Well, Dave, you got me to thinking. (a strange sensation) I lived in the mountains of Kentucky which ranged from beautiful to super ugly depending on factors like weather, time of year, point of view, etc. There is nothing uglier than a pile of smoldering mine spoil. They would dump slate and coal dust in big piles that would catch fire and burn for years, mostly underground. Foul smelling smoke would come up all over the surface. That would combine with sulfur dioxide laden smoke from steam trains and fireplaces and furnaces creating a worst-case-senario smog that ruined peoples' health and turned everything from houses to trees a grimmy grey. If I climbed a tree, I came down with my hands and clothes black. Even snow was specked with soot.

Then spring came along and the mountains bloomed with dogwood and redbud. Some of the smog blew away at times and the trees took on that pale green of new leaves. I remember iris and buttercups along our sidewalk. A few houses in the neighborhood would get painted and rain would wash away a little of the grime. Between floods, it was fairly nice.

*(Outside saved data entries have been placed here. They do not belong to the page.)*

Calculated properties

YInO3 (R32), neutral In vacancy, 30-atom cell by TPSS => total spin magnetic moment of the cell 3 Bohr magnetons, largest local spin magnetic moment μ_spin 0.449 Bohr magnetons
monoclinic ordered Zr0.25Ti0.75O2 (P2), neutral Ti monovacancy (site 1 of 3), simulation box of 24 atoms by PBEsol => total spin magnetic moment of the cell 4 Bohr magnetons, largest local spin magnetic moment μ_spin 0.636 Bohr magnetons
monoclinic HfZr2TiO8 (Pm), neutral interstitial H, simulation box of 24 atoms by LDA => total spin magnetic moment of the cell 1 Bohr magnetons, largest local spin magnetic moment μ_spin 0.401 Bohr magnetons
trigonal Mg3ICl5 (P31m), neutral Mg-on-Cl antisite defect (site 1 of 2), simulation box of 27 atoms by rev-vdW-DF2 => total spin magnetic moment of the cell 0.999 Bohr magnetons, largest local spin magnetic moment μ_spin 0.052 Bohr magnetons
monoclinic Na2Cu2TeO6 (C2/m), neutral interstitial H, simulation box of 33 atoms by r2SCAN => total spin magnetic moment of the cell 1.004 Bohr magnetons, largest local spin magnetic moment μ_spin 0.647 Bohr magnetons
type-VIII clathrate Si, P at a substitutional site (site 2 of 4), dopant: P, 2.17% by HSE06 (remark: doubtful) => total spin magnetic moment of the cell 1 Bohr magnetons
tetragonal PaBr4 (I41/amd), neutral Pa monovacancy, simulation box of 30 atoms by PBEsol => total spin magnetic moment of the cell 1 Bohr magnetons, largest local spin magnetic moment μ_spin 0.537 Bohr magnetons
trigonal ordered In0.375Ga0.625N (P3m1), neutral Ga monovacancy (site 1 of 5), simulation box of 48 atoms by r2SCAN => total spin magnetic moment of the cell 2.999 Bohr magnetons, largest local spin magnetic moment μ_spin 0.534 Bohr magnetons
Calculated properties

Calculations on a neutral O interstitial in Zr3PtS8 (R-3m) (24-atom cell, from the pure elements) with DFT (PBEsol) (remark: doubtful: it includes the strain energy of another functional's geometry) yield a formation energy of 2.27 eV.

Computed values

Task: estimate the PBEsol result for ordered Ga₀.₅Al₀.₅Sb (space group F-43m) (remark: doubtful: the gap is so narrow that the bands may be inverted).
Answer: CBM effective mass 0.03 m_e

Q: What does PBEsol give for ZnSiO3 (space group Pnma)?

Then at age 15, we moved to Florida and I thought I had died and gone to heaven. We were terribly poor, but living was easy and fishing was cheap. The beach was free, and I went three years without having a cold. I guess I got the coal soot out of my lungs. I loved palm trees and breaking waves and land so flat you could ride a bicycle for miles without getting tired. Nobody seem to mind if you picked an orange from a roadside grove, and there were flowers blooming all year around. Even now, I still have dreams about sitting on the jetty with a fishing pole in my hand. The beach was on one side and the shipping channel on the other. I can almost feel the trade winds. Then I wake up, and I'm an old man in Tennessee again.

Tomorrow, I think I'll just get up, jump in the car, and drive to Florida. But that's another story.